4. Cars—-1912 was the last year the high-wheel motor buggy was in it’s heyday. It resembled the horse and buggy of the previous century. It was quickly replaced by the Ford Model T. These early vehicles had a pedal based control system. Ford produced 22% of the cars during this decade, with a rate of 26,000 per month. Only the rich were usually able to afford to own a vehicle of their own.

thomas time travel 1912

5. Ships—-ships were the common way to travel across the ocean. The most popular ship of 1912, was the Titanic . Many of the aristocrats were using it to return home from their travels abroad in Europe. However, most of those in third class were emigrating to the United States or Canada to start over and have a new life. Times were often hard in their homeland and they longed to make a better life for themselves and their children. The Titanic and her sister ship, Olympic, were the top of the line in luxury ships.
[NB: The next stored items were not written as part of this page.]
DFT results

Ca-Sc-Pt-Ga compound CaScPt2Ga4 (space group Amm2); r²SCAN; volume-normalised absorption cross-section of a small spherical particle in water over 400–700 nm 17 μm²/μm³; volume-normalised absorption cross-section of a small spherical particle in water over 700–1350 nm 6.1 μm²/μm³
La-Al compound LaAl4 (space group I4/mmm); r²SCAN; volume-normalised absorption cross-section of a small spherical particle in water over 400–700 nm 11 μm²/μm³; volume-normalised absorption cross-section of a small spherical particle in water over 700–1350 nm 4.3 μm²/μm³
lanthanum nickel palladium phosphide La2NiPdP2 (space group P-6m2); r²SCAN; volume-normalised absorption cross-section of a small spherical particle in water over 400–700 nm 15 μm²/μm³; volume-normalised absorption cross-section of a small spherical particle in water over 700–1350 nm 4.7 μm²/μm³
gold gallium silicide AuGaSi (space group C2/m); r²SCAN; volume-normalised absorption cross-section of a small spherical particle in water over 400–700 nm 13 μm²/μm³; volume-normalised absorption cross-section of a small spherical particle in water over 700–1350 nm 4.3 μm²/μm³
La-Au-In compound LaAu5In (space group P4/nmm); r²SCAN; volume-normalised absorption cross-section of a small spherical particle in water over 400–700 nm 18 μm²/μm³; volume-normalised absorption cross-section of a small spherical particle in water over 700–1350 nm 5.2 μm²/μm³
Y-Pd-Zn compound YPd7Zn5 (space group Imm2); r²SCAN; volume-normalised absorption cross-section of a small spherical particle in water over 400–700 nm 18 μm²/μm³; volume-normalised absorption cross-section of a small spherical particle in water over 700–1350 nm 5.0 μm²/μm³
Y-Cu-Zn compound YCu3Zn2 (space group P6/mmm); r²SCAN; volume-normalised absorption cross-section of a small spherical particle in water over 400–700 nm 32 μm²/μm³; volume-normalised absorption cross-section of a small spherical particle in water over 700–1350 nm 2.7 μm²/μm³
platinum rhodium silicide Pt2RhSi (space group C2/m); r²SCAN; volume-normalised absorption cross-section of a small spherical particle in water over 400–700 nm 12 μm²/μm³; volume-normalised absorption cross-section of a small spherical particle in water over 700–1350 nm 3.7 μm²/μm³
LaYSb (space group P4/nmm); r²SCAN+rVV10; volume-normalised absorption cross-section of a small spherical particle in water over 400–700 nm 14 μm²/μm³; volume-normalised absorption cross-section of a small spherical particle in water over 700–1350 nm 7.7 μm²/μm³
Ba-Ca-La-Ru compound BaCa2LaRu (space group P4/mmm); r²SCAN; volume-normalised absorption cross-section of a small spherical particle in water over 400–700 nm 30 μm²/μm³; volume-normalised absorption cross-section of a small spherical particle in water over 700–1350 nm 7.7 μm²/μm³
Ti4BiSb (space group I4mm); r²SCAN; volume-normalised absorption cross-section of a small spherical particle in water over 400–700 nm 15 μm²/μm³; volume-normalised absorption cross-section of a small spherical particle in water over 700–1350 nm 5.8 μm²/μm³
Ti4SnP2S (space group P-6m2); r²SCAN; volume-normalised absorption cross-section of a small spherical particle in water over 400–700 nm 18 μm²/μm³; volume-normalised absorption cross-section of a small spherical particle in water over 700–1350 nm 5.1 μm²/μm³
Ag-Au-Zn compound Ag4AuZn3 (space group Pmm2); r²SCAN; volume-normalised absorption cross-section of a small spherical particle in water over 400–700 nm 22 μm²/μm³; volume-normalised absorption cross-section of a small spherical particle in water over 700–1350 nm 2.0 μm²/μm³
silver gold fluoride AgAuF (space group P3m1); r²SCAN; volume-normalised absorption cross-section of a small spherical particle in water over 400–700 nm 21 μm²/μm³; volume-normalised absorption cross-section of a small spherical particle in water over 700–1350 nm 14 μm²/μm³
Ag-In-Sn compound Ag4In3Sn (space group Pmm2); r²SCAN; volume-normalised absorption cross-section of a small spherical particle in water over 400–700 nm 8.8 μm²/μm³; volume-normalised absorption cross-section of a small spherical particle in water over 700–1350 nm 2.3 μm²/μm³
lanthanum yttrium selenide LaY5Se6 (space group C2/m); r²SCAN; volume-normalised absorption cross-section of a small spherical particle in water over 400–700 nm 52 μm²/μm³; volume-normalised absorption cross-section of a small spherical particle in water over 700–1350 nm 6.5 μm²/μm³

[LDA] Ag2NiMn (#123): theoretical band gap = 0.00 eV
[PBE+D3(BJ)] SbGaSe2Te (#8), -1% biaxial strain in the (100) plane: average DOS within approximately ±0.2 eV of the Fermi level = 0.196 states/eV per atom, E_strain = 1.525 meV atom⁻¹, ⟨σ_∥⟩ (tension positive) = -0.855 GPa
[GFN1-xTB (tight binding)] hcp iridium, -2% biaxial strain in the (0001) plane (remark: without LO-TO splitting): maximum zone-center phonon frequency (no LO-TO splitting) = 102 cm⁻¹
[LAK] Zr6BSn2 (#189): theoretical band gap = 0.00 eV
[LDA] K2NiF4-type calcium orthosilicate, -1% biaxial strain in the (110) plane (remark: doubtful): reciprocal of the direction-averaged inverse hole effective mass = 1.112 m₀
[PBE] MnPtGa (P63/mmc), +1% uniaxial strain along [1-100]: average DOS within approximately ±0.2 eV of the Fermi level = 0.575 states/eV per atom, near-E_F spin polarization = -30.49 %, max. atomic spin moment m_s = 3.296 μ_B
[LDA] TaWC2 (#123): E_f = -0.23 eV per atom
[MACE-MPA-0 (machine-learned potential)] RuLaCa2O6 (#148) (remark: not the ground state): elastic stiffness coefficient c44 = 44.97 GPa, Poisson's ratio (Hill) = 0.316, longitudinal wave velocity of the polycrystalline aggregate = 6.154 km/s, transverse wave speed c_T in a polycrystalline solid = 3.192 km/s, elastic Debye temperature θ_D = 438.5 K
[rSCAN] titanium(IV) oxide (TiO2) (#225), on the lattice of HfO2: theoretical direct gap E_g,dir = 1.861 eV; vs experimental value: unstrained TiO2 (anatase, I41/amd): smallest direct gap = 3.5 eV
[PET-OMat-S (machine-learned potential)] CuAgAs2Te2 (#31): shear modulus (VRH average) = 14.15 GPa, E_VRH = 38.56 GPa
[r2SCAN+D3(BJ)] ReMoS2Se2 (#187), -1% uniaxial strain along [1-100]: average DOS within approximately ±0.2 eV of the Fermi level = 0.358 states/eV per atom
[HSE06] Ru4GeSi3 (#146), +1.5% biaxial strain in the (0001) plane (remark: doubtful): theoretical band gap = 0.60 eV
[PBEsol] RbMg4ScAs4 (P2/m), +3% biaxial strain in the (001) plane: reciprocal of the direction-averaged inverse hole effective mass = 0.231 m₀, E_strain = 12.06 meV atom⁻¹, ⟨σ_∥⟩ (tension positive) = 2.669 GPa
[PBE] TiVSi2 (#65): ρ = 4.657 g cm⁻³, avg. NN distance r_NN = 2.523 Å, lattice parameter a = 3.470 Å, unit-cell edge length b = 4.265 Å, lattice constant c = 7.466 Å, mean bond length between the V site and its 12 nearest neighbours = 2.678 Å
[PET-MAD-S 1.6 (machine-learned potential)] Ti2SiGe (#12): volume = 15.2 Å³ per atom
[rigid-ion Morse (force field)] GeSi3O8 (#10), -1.6% uniaxial strain along [100]: E_strain = 2.548 meV atom⁻¹, uniaxial stress (tension positive) = -6.008 GPa
[PBEsol] TiHfGe2Si2 (#5): average DOS within approximately ±0.2 eV of the Fermi level = 0.347 states/eV per atom
[PBEsol] FeCaPb2O4 (#47): total magnetic moment per atom = 0.41 μ_B/atom
[LDA] SnRbCsF6 (#156), +2% biaxial strain in the (10-10) plane, other dimensions held: theoretical direct gap E_g,dir = 5.140 eV
[PBE+D3] greenockite (cadmium monosulfide) (remark: doubtful): direction-averaged optical dielectric constant = 6.177, long-wavelength refractive index n_∞ averaged over polarisation directions = 2.485; vs experimental value: electronic permittivity = 5.2 (wurtzite, averaged), refractive index = 2.529 (wurtzite)
[PET-OMAD-S (machine-learned potential)] AlSc5N6 (#187) (remark: without LO-TO splitting): maximum zone-center phonon frequency (no LO-TO splitting) = 758 cm⁻¹
[PBE] Sr3Ba3Na2 (#160): ρ = 2.691 g cm⁻³, avg. NN distance r_NN = 4.132 Å, lattice parameter a = 6.799 Å, lattice constant c = 33.33 Å, mean bond length between the Na site and its 8 nearest neighbours = 4.164 Å
[PBE+rVV10L] hcp elemental ruthenium: theoretical band gap = 0.00 eV; vs experimental value: band gap = 0 eV (hexagonal, a metal, no gap)
[PBE] Co3NiRu (#107), on the lattice of RuNiAl3: total magnetic moment per atom = 1.57 μ_B/atom
[PBE+D3(BJ)] cubic LaAlO3 (Pm-3m), +1% biaxial strain in the (001) plane: E_strain = 2.436 meV atom⁻¹, ⟨σ_∥⟩ (tension positive) = 3.683 GPa
[rev-vdW-DF2] NiBNP (#187), +2.4% biaxial strain in the (0001) plane (remark: doubtful): Fermi velocity averaged over the Fermi surface = 2.698 10⁵ m/s
[PET-OMat-S (machine-learned potential)] NbLiNCl (#187): E_f = -0.79 eV per atom
[PBEsol] Y3Ir2Ga2Sb2 (C2/m), +1% uniaxial strain along [001]: lattice parameter a = 10.61 Å, unit-cell edge length b = 4.460 Å, lattice constant c = 8.999 Å, ρ = 9.329 g cm⁻³, avg. NN distance r_NN = 2.686 Å, shortest bond length from Ga to its first coordination sphere = 2.517 Å
[PBEsol] GeZrO4 (#65), +1% uniaxial strain along [010] (remark: without LO-TO splitting): maximum zone-center phonon frequency (no LO-TO splitting) = 770 cm⁻¹; vs experimental value: unstrained GeZrO4 (I41/a): highest zone-centre phonon = 802 cm⁻¹ (powder, Raman spectroscopy)
[PBEsol] CaBaO2 (#187): static dielectric constant ε_0 = 18.2
[PET-OMAD-S (machine-learned potential)] Mo4Nb (#166): shear modulus (VRH average) = 33.41 GPa, E_VRH = 95.49 GPa, elastic stiffness coefficient c11 = 319.4 GPa, elastic stiffness coefficient c12 = 155.9 GPa, elastic stiffness coefficient c13 = 173.5 GPa, elastic stiffness coefficient c33 = 381.1 GPa
[PBEsol] NbTaRb2O6 (#6), on the lattice of K2TaNbO6: theoretical direct gap E_g,dir = 2.120 eV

{"formula": "C18H16N2O4", "sg": "P-1, No. 2", "case": "external pressure of 4.5 GPa", "xc": "PET-OMat-S+D3(BJ) (machine-learned potential)", "min. optical phonon freq. at Γ (imag. as negative) [1/cm]": 91.63}
{"formula": "SnPt2SeS2", "sg": "C2/m", "xc": "DFT-PBEsol", "min. optical phonon freq. at Γ (imag. as negative) [1/cm]": 64.60}
{"formula": "CrAs2", "sg": "Pnnm", "xc": "PET-OMat-S (machine-learned potential)", "remark": "not the ground state", "min. optical phonon freq. at Γ (imag. as negative) [1/cm]": 87.42}
{"formula": "Fe7Ge", "sg": "I4/mmm, No. 139", "xc": "PET-OMat-S (machine-learned potential)", "min. optical phonon freq. at Γ (imag. as negative) [1/cm]": 109.7}
{"formula": "MgPb4S5", "sg": "R-3m", "xc": "PET-MAD-S 1.6 (machine-learned potential)", "min. optical phonon freq. at Γ (imag. as negative) [1/cm]": 32.41}
{"formula": "C18H15IF3NO", "sg": "P1, No. 1", "xc": "rVV10", "remark": "doubtful: the cell isn't fully relaxed", "min. optical phonon freq. at Γ (imag. as negative) [1/cm]": 38.01}
{"formula": "Sn4Ga3AlO14", "sg": "P1, No. 1", "xc": "SevenNet-0 (machine-learned potential)", "min. optical phonon freq. at Γ (imag. as negative) [1/cm]": 72.13}
{"formula": "Ti2Sr2Sb2OF2", "sg": "I4/mmm, No. 139", "xc": "DFT-PBEsol", "min. optical phonon freq. at Γ (imag. as negative) [1/cm]": 77.76}
{"formula": "CuZr3N", "sg": "Cmcm, No. 63", "xc": "DFT-r2SCAN", "min. optical phonon freq. at Γ (imag. as negative) [1/cm]": 90.93}
{"formula": "Mg4SSeTe2", "sg": "P-4m2, No. 115", "xc": "SevenNet-l3i5 (machine-learned potential)", "min. optical phonon freq. at Γ (imag. as negative) [1/cm]": 48.38}
{"formula": "Fe4Mn8In3Ga", "sg": "Pm-3m", "xc": "MACE-MPA-0 (machine-learned potential)", "min. optical phonon freq. at Γ (imag. as negative) [1/cm]": 37.44}
{"formula": "C28H20N2O4", "sg": "C2/c, No. 15", "case": "external pressure of 1.5 GPa", "xc": "HSE06+D3(BJ)", "min. optical phonon freq. at Γ (imag. as negative) [1/cm]": 38.82}
{"formula": "ZrK3NaSe2S2", "sg": "Cmm2, No. 35", "xc": "PET-MAD-S 1.6+D3(BJ) (machine-learned potential)", "min. optical phonon freq. at Γ (imag. as negative) [1/cm]": 27.61}
{"formula": "Al2Cu3La", "sg": "P6/mmm, No. 191", "xc": "DFT-PBEsol", "min. optical phonon freq. at Γ (imag. as negative) [1/cm]": -30.39}
{"formula": "TaInFe2O6", "sg": "R3, No. 146", "xc": "PET-OMat-S (machine-learned potential)", "min. optical phonon freq. at Γ (imag. as negative) [1/cm]": 117.9}
{"formula": "CuCaAs", "sg": "P-6m2, No. 187", "xc": "PET-OMAD-S (machine-learned potential)", "min. optical phonon freq. at Γ (imag. as negative) [1/cm]": 102.1}
{"formula": "Cu4Ni3Co", "sg": "P-4m2, No. 115", "xc": "DFT-PBEsol", "min. optical phonon freq. at Γ (imag. as negative) [1/cm]": 140.7}
{"formula": "SnIr2LaSi", "sg": "I4mm, No. 107", "xc": "PET-OMat-S (machine-learned potential)", "min. optical phonon freq. at Γ (imag. as negative) [1/cm]": 99.59}
{"formula": "CuCAsS", "sg": "R3m, No. 160", "xc": "DFT-PBEsol", "min. optical phonon freq. at Γ (imag. as negative) [1/cm]": -66.44}
{"formula": "InAl3N4", "sg": "Pm", "xc": "DFT-PBEsol", "min. optical phonon freq. at Γ (imag. as negative) [1/cm]": 130.6, "direction-averaged optical dielectric constant": 5.262, "orientationally averaged refractive index in the long-wavelength limit": 2.294}
{"formula": "Ba2BiTaO6", "sg": "R-3", "case": "at 3 GPa", "xc": "DFT-PBEsol", "min. optical phonon freq. at Γ (imag. as negative) [1/cm]": 24.46, "direction-averaged optical dielectric constant": 5.704, "orientationally averaged refractive index in the long-wavelength limit": 2.388, "signed birefringence (nε − nω)": -0.030}
{"formula": "GaInSTe", "sg": "Ima2, No. 46", "xc": "DFT-PBEsol", "min. optical phonon freq. at Γ (imag. as negative) [1/cm]": -54.40}
{"formula": "BiIn3Cu2", "sg": "Fmm2, No. 42", "xc": "DFT-r2SCAN", "min. optical phonon freq. at Γ (imag. as negative) [1/cm]": 59.45}
{"formula": "Ti2Fe2Rh2ZnAl", "sg": "P-4m2", "xc": "DFT-PBEsol", "min. optical phonon freq. at Γ (imag. as negative) [1/cm]": 126.3}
Simulation summary

Calculations on the (10-10) surface plane of Y2BaS3 (P-3m1, no. 164) (6.9 Å thick film) with r²SCAN yield a work function Φ of 3.65 eV. With r2SCAN+rVV10, we obtain for the (100) surface plane of ZnNi2Co (I4/mmm, no. 139) (7.1 Å thick film) a work function Φ of 4.74 eV. With HSE, we obtain for the (100) surface of PtPd2Ag6 (C2/m) (8.4 Å film) a work function Φ of 4.26 eV. With HISS, we obtain for the (101) surface plane of PdRh2La2 (P4/mbm, no. 127) (12.0 Å thick film) a work function Φ of 2.66 eV. Calculations on a (110) film of PdAl2 (about 15 Å thick, with Cd for the outermost Al) with r²SCAN yield a work function Φ of 4.18 eV. Calculations on the (110) surface plane of CoMn4Ti5 (P4/mmm, no. 123) (8.3 Å thick film) with r²SCAN (remark: doubtful) yield a work function Φ of 4.44 eV. Calculations on the (001) surface of VW2 (I4/mmm) (13.9 Å film) with GGA-PBEsol yield a work function Φ of 4.35 eV. Calculations on the (100) surface of Ni3Fe (P4/nmm) (7.3 Å film) with r²SCAN yield a work function Φ of 4.19 eV. Calculations on the (11-20) surface plane of RuLiO3 (R-3c, no. 167) (5.1 Å thick film) with r²SCAN yield a work function Φ of 5.51 eV. With HSE, we obtain for the (100) surface plane of NiLaSrO4 (I4mm, no. 107) (9.5 Å thick film) a work function Φ of 4.28 eV. Calculations on the (010) surface of MnCoAlB2 (Amm2) (8.7 Å film) with GGA-PBEsol yield a work function Φ of 4.90 eV. With GGA-PBEsol, we obtain for the (100) surface plane of Mo13V2 (P-1, no. 2) (10.2 Å thick film) a work function Φ of 4.06 eV. With DFT-LDA, we obtain for a slab cut parallel to the (010) plane of NiIrCr (film thickness ~8 Å, plane indexed on the ordered lattice, Mn replacing the outermost Cr atoms) (remark: doubtful) a work function Φ of 5.24 eV. With r²SCAN, we obtain for the (110) surface plane of Ni3Pt2 (I4/mmm, no. 139) (7.6 Å thick film) a work function Φ of 5.17 eV. Calculations on the (100) surface plane of IrZrBa (P4/nmm, no. 129) (9.3 Å thick film) with optB88-vdW yield a work function Φ of 2.82 eV. Calculations on the (101) surface plane of ZnAg4Sc5 (P4/mmm, no. 123) (6.6 Å thick film) with HSE yield a work function Φ of 3.29 eV. Calculations on the (100) surface plane of In3NSb2 (I-4m2, no. 119) (8.4 Å thick film) with r²SCAN yield a work function Φ of 4.40 eV. With GGA-PBEsol, we obtain for the (010) surface plane of NiSr2Ge2 (C2/m, no. 12) (4.3 Å thick film) a work function Φ of 2.52 eV. Calculations on a slab cut parallel to the (110) plane of Pd5ZrCa4 (t_film ≈ 10 Å, surface ∥ parent {110}_cubic, outermost Ca → Cd) with GGA-PBEsol yield a work function Φ of 4.28 eV. Calculations on the (001) surface plane of ordered Si0.5Sn0.5 (I2_13, no. 199) (d_slab = 14.3 Å, hydrogen termination) with GGA-PBEsol yield a work function Φ of 4.27 eV. Calculations on the (001) surface plane of Co4SrGe6 (I-42m, no. 121) (12.8 Å thick film) with r²SCAN yield a work function Φ of 4.09 eV. Calculations on a slab cut parallel to the (110) plane of V2Ti (approximately 9 Å thick, with Hf on the outermost Ti sites) with MS-PBEl yield a work function Φ of 4.36 eV. Calculations on the (001) surface plane of TcUC2 (Pnma, no. 62) (5.5 Å thick film) with HSE yield a work function Φ of 4.93 eV. With GGA-PBEsol, we obtain for the (100) surface of TiMo8 (C2/m) (12.0 Å film) a work function Φ of 4.07 eV. Calculations on the (010) surface plane of BiMoTi4 (C2/m, no. 12) (5.1 Å thick film) with DFT-LDA yield a work function Φ of 3.62 eV. Calculations on a slab cut parallel to the (110) plane of SnPd2Y (approximately 7 Å thick, with Au on the outermost Pd sites) with HSE yield a work function Φ of 3.86 eV. With GGA-PBEsol, we obtain for the (100) surface of CaY2O2 (I4/mmm) (7.8 Å film) a work function Φ of 2.76 eV. Calculations on the (110) surface plane of InRhZrMg (F-43m, no. 216) (11.6 Å thick film) with GGA-PBEsol yield a work function Φ of 3.92 eV. With DFT-LDA, we obtain for the (0001) surface plane of Cu2Ni (P-3m1, no. 164) (18.4 Å thick film) a work function Φ of 5.25 eV. With DFT-LDA, we obtain for the (100) surface plane of In3TiZr4 (I4/mmm, no. 139) (10.8 Å thick film) a work function Φ of 4.09 eV. Calculations on the (100) surface of Sr3Cu2Ga7 (C2/m) (4.6 Å film) with r²SCAN yield a work function Φ of 3.19 eV. Calculations on the (100) surface plane of AlGa3Ba (I4mm, no. 107) (6.8 Å thick film) with rev-vdW-DF2 yield a work function Φ of 3.75 eV.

Some said the accommodations in third class were as nice as second class and even first class on other ships. Ship travel was popular for both the traveling rich and the poor emigrant looking to improve his/her circumstances.

thomas time travel 1912

6. Railroad—-by the turn of the twentieth century the railroad had spread across the country. Many used this as a means of transportation across the country. My great-grandfather used it to move his growing family from Tennessee to South Carolina in 1905. For many years he used it to travel back and forth to visit with family. On one such trip he was talking with the man sitting beside him, only to discover the man was his brother he’d not seen in over thirty years. His brother came out each year after this to visit by using the railway.

thomas time travel 1912

We take the ease of transportation for granted today. Many of these modes were in their infancy a century ago. Other current standard modes, such as flying, were only accomplished by the birds. Some of these means of transportation have changed over the last decade. Today we walk, horseback ride and bike for exercise and enjoyment. A cruise or railroad journey are a luxury we indulge ourselves with. The horse and buggy are a thing of the past. If things have changed this much in the past century, what will transportation be like 100 years from now?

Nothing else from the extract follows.